How feasible is it to prove Kazhdan's property (T) by a computer?

Using the $\Delta^2- \epsilon \Delta$ approach, Tim Netzer and I have verified Kazhdan's property (T) for ${\rm SL}(3,\mathbb Z)$. For the standard generators $e_{ij}$ ($i\neq j$) we can show a spectral gap of the normalized Laplace operator of $1/120$. There is a lot of room for further improvement.

To my knowledge, the best previously known lower bound was about $1/3500000$ (and the best upper bound $1/3$).

The approach uses a positive semi-definite programming package in MatLab, which we use to guess a large positive semi-definite matrix and Mathematica to verify symbolically (computing with fractions etc.) that this indeed yields a sum-of-squares decomposition + some easy theoretical argument that deals with the error terms. The final argument is purely symbolic and does not involve any numeric computation that could involve errors because of rounding etc.

We are planning to write a short note and make the computation available in the internet. Now, we attempt to see what we get for ${\rm Aut}(F_4)$.

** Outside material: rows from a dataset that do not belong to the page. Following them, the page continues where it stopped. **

ML-r2SCAN predicts that orthorhombic Nd₂BeBO₂ (Immm) (remark: 4f levels left out) has a predicted band gap E_g of 0.00 eV.
ML-r2SCAN predicts that monoclinic Ti₁₆C₅N₃ (Cm) has a predicted band gap E_g of 0.00 eV.
ML-r²SCAN+D3 predicts that triclinic Y₇H₂O₇F₅ (132) (P1̄) has an ionization potential of 5.64 eV.
ML-HSE06 gives orthorhombic SrTi₄Sn₃O₁₂ (Pna2₁) a predicted band gap E_g of 2.47 eV.
ML-r2SCAN predicts that orthorhombic Ta₂Mn₂FeIr₃ (Imm2) has a plasma energy ħω_p of 2.85 eV.
ML-r²SCAN+rVV10 predicts that the Nb₂CS₂/monolayer GaTe contact has a work per unit area to rigidly separate the interface of 0.27 J/m^2.
ML-HSE06 + spin-orbit coupling gives the Si₁₋ₓGeₓ (x = 0.78125)/Si₁₋ₓGeₓ (x = 0.28125) heterojunction, coherently strained to (001)-oriented GaAs (remark: this method failed a lab check) a valence band discontinuity ΔE_v (positive if higher in Si₀.₂₁₈₇₅Ge₀.₇₈₁₂₅) of 0.28 eV.
ML-r2SCAN gives the amorphous SiO₂/HfO₂ interface modified by an oxide layer of 75 at.% Li and 25 at.% Zr on a cation basis (remark: a learned potential made the glass; this method failed a lab check; the HfO2 is largely crystalline) a change in threshold voltage of -0.739 V.
ML-r²SCAN+rVV10 gives monoclinic C₅H₆N₄OS (P2₁/c) (remark: without LO-TO splitting) a highest Γ-point phonon frequency of 3338 cm⁻¹.
ML-r²SCAN+rVV10 predicts that triclinic TlFe₅Te₃S₅ (P1̄) has a B_0 of 20.7 GPa.
ML-r2SCAN predicts that orthorhombic Ba₂FeSbSe₅ (Pnma) has a high-frequency dielectric constant ε_∞ (r2SCAN) of 7.53.
ML-r2SCAN predicts that GaIr2 (Cm) has a plasma energy ħω_p of 4.04 eV.
ML-r2SCAN gives the (101) surface of Au2Bi3 (P21/m) an electron work function of 4.18 eV.
ML-r²SCAN+rVV10 predicts that trigonal K₆SrBr₈ (P3c1) has a formation enthalpy of -2.07 eV atom⁻¹.
ML-r2SCAN predicts that the Cr_Mn + Mn_Cr antisite pair in orthorhombic V₆Cr₅Mn (Immm) (charge: 0) has an energy cost of swapping two nearby atoms of -0.16 eV.
ML-r²SCAN+rVV10 with HSE06 band edges gives P42/nmc HfO2(100) on R-3 ZnSnF6(01-12) a valence band discontinuity ΔE_v (positive if higher in HfO₂) of 4.54 eV.
ML-r2SCAN gives triclinic Ga₂Al₃SeI₈Br (P1) a CBM effective mass of 1.25 m_e.
ML-r²SCAN+rVV10 predicts that melt-quenched amorphous Bi₂O₃-In₂O₃ (molar ratio 83:17) (remark: a learned potential made the glass) has an energy of formation ΔE_f of -1.35 eV atom⁻¹.
ML-HSE06 predicts that an arsenic substitutional on nitrogen in rock salt GdN (remark: further charges may be stable) has a (+/0) defect level above the top of the valence band of 0.14 eV.
ML-r²SCAN with HSE06 band edges predicts that O vacancy in Mg2BeO3 (P-3m1) (in the growth that favours it most) (remark: further charges may be stable) has a formation energy with the Fermi level at midgap of 1.26 eV.
ML-r²SCAN+rVV10 predicts that tetragonal ZrNiSiP (101) (P4/nmm) has a γ_surf of 2.00 J/m^2.
ML-r²SCAN+rVV10 gives melt-quenched amorphous In₀.₉₄Si₀.₀₆O₁.₂₁N₀.₂₁ (remark: a learned potential made the glass) a mass density (ρ) of 6.67 g cm⁻³.
ML-HSE06 predicts that the (010) surface of AsMg2FeO6 (Cmcm) (from the bulk band edges) has an ionization potential of 8.05 eV.
ML-r2SCAN gives orthorhombic HfFeSi₂NiP₉ (Imm2) a plasma energy ħω_p of 1.98 eV.
ML-r²SCAN+rVV10 gives LiAlO₂(100) covered by Tl(0001) (remark: this method failed a lab check) a W_sep of 0.35 J/m^2.
ML-r2SCAN predicts that amorphous As66La27Sc7 oxide (remark: a learned potential made the glass) has a per-atom formation energy of -2.46 eV atom⁻¹.
ML-r²SCAN+U gives LiMgMnMoO4 (P21) a predicted band gap E_g of 2.55 eV.
ML-r²SCAN+rVV10 predicts that Si18H12F4I2O2 (P-1) has a predicted band gap E_g of 1.92 eV.
ML-r2SCAN predicts that a dilute Bi solute in Fe (Fm-3m) has an E_sol relative to the pure solute element of 2.58 eV.
ML-r2SCAN gives the a-Al₂O₃–Rh₃Ir interface (remark: a learned potential made the glass; this method failed a lab check) an effective work function of 4.85 eV.
ML-r²SCAN+rVV10 with HSE06 band edges gives the AlAs(110) [F4̄3m]/CaF₂(111) [Fm3̄m] interface a valence band discontinuity ΔE_v (positive if higher in AlAs) of 5.83 eV.
ML-HSE06 predicts that orthorhombic NaDyTi₂O₆ (010) (Pmn2₁) (from the bulk band edges) (remark: 4f levels left out) has an ionization potential of 7.73 eV.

| Formula | Space group | Method | Result |
|---|---|---|---|
| Ni$_{4}$SbO$_{3}$ | P6$_{3}$/mmc, #194 | ML-r2SCAN, quasi-harmonic to first order | mean linear thermal expansion at 300 K by r2SCAN 13.0 10⁻⁶/K |
| Bi$_{12}$TiS$_{20}$ | I23, #197 | ML-DFT (r2SCAN) | mean linear thermal expansion at 300 K 19.5 ppm/K |
| ZrTiC2 | R-3m | ML-r2SCAN, quasi-harmonic to first order | mean linear thermal expansion at 300 K by r2SCAN 6.4 10⁻⁶/K |
| Pr$_{24}$Mg$_{7}$Hf | P4/mmm, #123 | ML-DFT (r2SCAN) | mean linear thermal expansion at 300 K 12.0 ppm/K |
| KAgCO3 | Ibca | ML-r2SCAN, quasi-harmonic to first order | mean linear thermal expansion at 300 K by r2SCAN 20.8 10⁻⁶/K |
| AgAuSe | Cmme, #67 | ML-r2SCAN+rVV10 | mean linear thermal expansion at 300 K 14.2 ppm/K |
| RbY$_{4}$TaO$_{9}$ | P2$_{1}$/m, #11 | ML-DFT (r2SCAN) | mean linear thermal expansion at 300 K 8.1 ppm/K |
| BaY$_{2}$O$_{4}$ | Pnma, #62 | ML-DFT (r2SCAN) | mean linear thermal expansion at 300 K 9.7 ppm/K |
| CdZn$_{2}$As$_{2}$ | P4$_{2}$/nmc, #137 | ML-r2SCAN+rVV10, quasi-harmonic to first order | mean linear thermal expansion at 300 K by r2SCAN 13.7 10⁻⁶/K |
| La3Sc3TeO12 | P-4m2 | ML-r2SCAN, quasi-harmonic to first order | mean linear thermal expansion at 300 K by r2SCAN 6.9 10⁻⁶/K |
| BaHg$_{7}$W$_{8}$O$_{32}$ | Amm2, #38 | ML-r2SCAN, quasi-harmonic to first order | mean linear thermal expansion at 300 K by r2SCAN 6.6 10⁻⁶/K |
| La$_{2}$Al$_{3}$Si | Pmm2, #25 | ML-r2SCAN, quasi-harmonic to first order | mean linear thermal expansion at 300 K by r2SCAN 10.5 10⁻⁶/K |
| LuFe4Ge2 | P42/mnm | ML-DFT (r2SCAN) | mean linear thermal expansion at 300 K 12.1 ppm/K |
| BaSr$_{8}$Si$_{2}$Sb$_{2}$Pt$_{8}$ | P2$_{1}$/m, #11 | ML-DFT (r2SCAN) | mean linear thermal expansion at 300 K 12.3 ppm/K |
| CuCdO3 | R-3 | ML-DFT (r2SCAN) | mean linear thermal expansion at 300 K 9.3 ppm/K |
| Cu$_{13}$Cd$_{2}$Sb$_{3}$ | I$\bar{4}$m2, #119 | ML-r2SCAN, quasi-harmonic to first order | mean linear thermal expansion at 300 K by r2SCAN 20.7 10⁻⁶/K |
| V$_{2}$CrMnAu | R3m, #160 | ML-r2SCAN, quasi-harmonic to first order | mean linear thermal expansion at 300 K by r2SCAN 12.6 10⁻⁶/K |
| W5RuPt4 | P4/mmm | ML-r2SCAN, quasi-harmonic to first order | mean linear thermal expansion at 300 K by r2SCAN 6.6 10⁻⁶/K |
| Ba$_{5}$RhP | P2$_{1}$/m, #11 | ML-DFT (r2SCAN) | mean linear thermal expansion at 300 K 17.3 ppm/K |
| Rh$_{2}$Tl | Pnma, #62 | ML-r2SCAN, quasi-harmonic to first order | mean linear thermal expansion at 300 K by r2SCAN 13.2 10⁻⁶/K |
| Mg$_{2}$Co$_{6}$C | Fm$\bar{3}$m, #225 | ML-r2SCAN, quasi-harmonic to first order | mean linear thermal expansion at 300 K by r2SCAN 12.5 10⁻⁶/K |
| Cs$_{2}$In$_{4}$O$_{7}$ | P$\bar{3}$1m, #162 | ML-r2SCAN, quasi-harmonic to first order | mean linear thermal expansion at 300 K by r2SCAN 9.1 10⁻⁶/K |
| Tm4Ge2Te3S6 | P31 | ML-DFT (r2SCAN) | mean linear thermal expansion at 300 K 10.1 ppm/K |
| Y$_{2}$ZnCuNi$_{4}$Ge$_{4}$ | P4/mmm, #123 | ML-r2SCAN, quasi-harmonic to first order | mean linear thermal expansion at 300 K by r2SCAN 13.2 10⁻⁶/K |
| Ce$_{3}$SnGe$_{2}$O$_{9}$ | Pm, #6 | ML-r2SCAN+U | mean linear thermal expansion at 300 K 9.1 ppm/K |
| La4MgAg5 | P4/mmm | ML-DFT (r2SCAN) | mean linear thermal expansion at 300 K 15.3 ppm/K |
| Zn$_{4}$B$_{6}$O$_{13}$ | I$\bar{4}$3m, #217 | ML-r2SCAN, quasi-harmonic to first order | mean linear thermal expansion at 300 K by r2SCAN 3.3 10⁻⁶/K |
| Sr2PtGe | Cmcm | ML-DFT (r2SCAN) | mean linear thermal expansion at 300 K 15.0 ppm/K |
| Eu$_{3}$Y$_{3}$NiOs | Pnma, #62 | ML-DFT (r2SCAN) | mean linear thermal expansion at 300 K 11.1 ppm/K |
| La$_{2}$RuAl$_{3}$ | Pmmm, #47 | ML-DFT (r2SCAN) | mean linear thermal expansion at 300 K 10.7 ppm/K |
| Ca$_{10}$Mg$_{2}$Fe$_{2}$Ge$_{4}$IrRh$_{2}$ | P3m1, #156 | ML-r2SCAN, quasi-harmonic to first order | mean linear thermal expansion at 300 K by r2SCAN 14.0 10⁻⁶/K |
| Ba2BiNbO6 | R-3 | ML-r2SCAN+rVV10, quasi-harmonic to first order | mean linear thermal expansion at 300 K by r2SCAN 9.7 10⁻⁶/K |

Edit on November 11, 2014: We have now uploaded the preprint with an attached Mathematica notebook to the arXiv, http://arxiv.org/abs/1411.2488.

I can make a little progress here. One of your key subproblems is: Given a computable group $G$, a finite list of elements $T \subseteq G$ and an element $\alpha \in \mathbb{Q}[G]$, determine whether there exist $\xi_1$, $\xi_2$, …, $\xi_k$ in $\mathbb{R} T$ so that $$\alpha = \sum_{i=1}^k \xi_i \xi^{\ast}_i.$$

This problem can be solved by semidefinite programming, which is a field of numerical analysis with well developed toolkits. In particular, I will solve the above problem for all $k$ at once.

Write the elements of $T$ as $g_1$, $g_2$, ..., $g_t$ and write $$\xi_i = (g_1 \ g_2 \ g_3 \ \cdots \ g_t)^T \cdot a_i$$ where $a_i \in \mathbb{R}^t$. Then the above equation is $$\alpha = (g_1 \ g_2 \ g_3 \ \cdots \ g_t)^T \left( \sum_{i=1}^k a_i a_i^T \right) (g_1^{-1} \ g_2^{-1} \ \cdots \ g_t^{-1} ).$$

Recall that a $t \times t$ real matrix $X$ can be written as $\sum a_i a_i^T$ if and only if $X$ is positive semidefinite. So your question is does there exist a matrix $X$ such that

(1) $X$ is positive semidefinite and

(2) $\alpha = (g_1 \ g_2 \ g_3 \ \cdots \ g_t)^T X(g_1^{-1} \ g_2^{-1} \ \cdots \ g_t^{-1} )$

Note that condition (2) is an affine linear condition on $X$. Solving linear equations with the constraint that variables be positive semidefinite matrices is what SD programming is all about.

Working a little bit harder, you should be able to copy Peter Shor's trick here and maximize $r$ subject to the SD program $$\Delta^2 = r \Delta + (g_1 \ g_2 \ g_3 \ \cdots \ g_t)^T X(g_1^{-1} \ g_2^{-1} \ \cdots \ g_t^{-1} ),\ X \ \textrm{positive semi definite};$$ so you get a spectral gap if the optimal $r$ is positive.

I expect the hard part will be choosing the set $T$ to use; I have no ideas about this.

I think it is appropriate to let MO users know (the OP himself knows it well) that this question was recently solved: it is feasible to provide a computer based proof for property (T) using the Ozawa Equation and this method was applied successfully to the groups mentioned in the question. In particular, the famous open problem alluded to above is now solved. The computation is done via semidefinite programming, as suggested by David Speyer in his answer.

It is now known that the group $\mathrm{Aut}(F_n)$ has property (T) iff $n\geq 4$.

For $n\geq 5$ this is shown in Kaluba-Kielak-Nowak. The case $n=5$ was treated earlier in Kaluba-Nowak-Ozawa and the case $n=4$ was recently settled in Nitsche. Some earlier positive results were obtained in Netzer-Thom and Fujiwara-Kabaya. $\mathrm{Aut}(F_2)$ and $\mathrm{Aut}(F_3)$ are known not to have (T). This is all quite remarkable.